Whatever the consensus on this episode is, there’s no denying that it’s definitely the most iconic mythology episode of Season 3. It introduces the Black Oil, something we will, ah, be seeing again. Looking back on it, Season 3 introduced a lot of important plot points in the mythology, but of all of them, I’d say that the events in “Piper Maru” have the most lasting impact.

So, what’s going on here? Mulder and Scully are doing some digging into a situation involving a French vessel called Piper Maru (named after Gillian Anderson’s real-life daughter), which apparently had been sailing around a set of coordinates UFOs like to hang out, according to Mulder. Mulder, not one to resist a UFO mystery, immediately starts looking into the story of the boat and its crew, which returned to port suffering from radiation burns.

Oh, yeah, and the investigation to find Melissa Scully’s killer has been called off, according to Skinner, prompting the response from Scully we see in the Quote Box.
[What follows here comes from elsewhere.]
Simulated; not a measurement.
{"formula": "K3Mn2Br3Cl4", "space_group": "Immm", "property": "band gap", "method": {"name": "HSE06, without phonons or spin–orbit coupling", "program": "dft"}, "notes": ["Whether the gap is direct is judged in the zone of the magnetic cell, which is twice as large as the crystal's primitive cell and folds its bands.", "Excitations within a partly filled d shell can absorb light far below this gap.", "The remaining notes are on the crystal's structure and ground state.", "r²SCAN+U+rVV10 can choose the wrong magnetic order, or give one to a crystal that really has none."], "values": {"band_gap_eV": 4.93, "gap_type": "indirect", "least_direct_gap_eV": 5.08, "sizes_of_the_largest_moments_within_atomic_spheres_μB": {"Mn": 4.41}}, "structure": {"cell": {"a": 4.989, "b": 5.295, "c": 26.014}, "sites": [["K", "2a", 0, 0, 0], ["K", "4i", 0, 0, 0.1826], ["Mn", "4i", 0, 0, 0.3942], ["Br", "2c", 0.5, 0.5, 0], ["Br", "4j", 0.5, 0, 0.0973], ["Cl", "4i", 0, 0, 0.2998], ["Cl", "4j", 0.5, 0, 0.3975]], "relaxed_in": "r²SCAN+U+rVV10 (U = 1.7 eV on Mn)", "starting_structure": "a calculated one from the Alexandria database"}, "ground_state": {"method": "r²SCAN+U+rVV10", "program": "dft", "energy_above_hull_meV_per_atom": 45, "band_gap_eV": 4.3, "magnetic_order": "antiferromagnetic"}, "notes_on_the_results": {"on_the_method": {"known_error": "We have no test on such salts of divalent manganese, and in our tests on ten ionic halides without moments, to which it gave 4 to 6 eV, HSE06 was 1.1 to 2.6 eV narrower than the measured band gap."}}, "run_times": {"this_property": ["HSE06 single point with band energies (24 atoms, 10 k-points, bands at 8 k-points, spin-polarised): 69 s on 32 vCPUs (Intel Xeon)."]}}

This is one of the first scenes where we get the “Strong Independent Woman” vibe from Scully. I’m not saying that she hasn’t been a strong independent woman from day one, but she’s been a strong independent woman without having to throw it in our faces. This particular scene doesn’t throw it in our faces, necessarily, but it does bring Scully’s gender into the picture and in a much, much, much more effective way than “2Shy” did. I believe it was this scene that got Gillian Anderson nominated for her first Emmy, and it won her other awards too. It’s not hard to see why. It’s tough material and it brings back an important plot point for Scully’s character and develops that plot point emotionally. We’ll see where it all goes in “Apocrypha,” but Melissa Scully isn’t going away just yet.

“Piper Maru” is mostly focused on the mythology anyway, and it’s becoming increasingly obvious that the writers are trying to keep the mythology and MOTW episodes distinct and separate. In the first two seasons the line was sometimes blurred, and that’s why we got episodes like “Red Museum” and “Eve,” but now, Mulder and Scully can go through entire episodes without so much as mentioning anything about the conspiracy. This is crucial as it’s a huge part of the show’s identity.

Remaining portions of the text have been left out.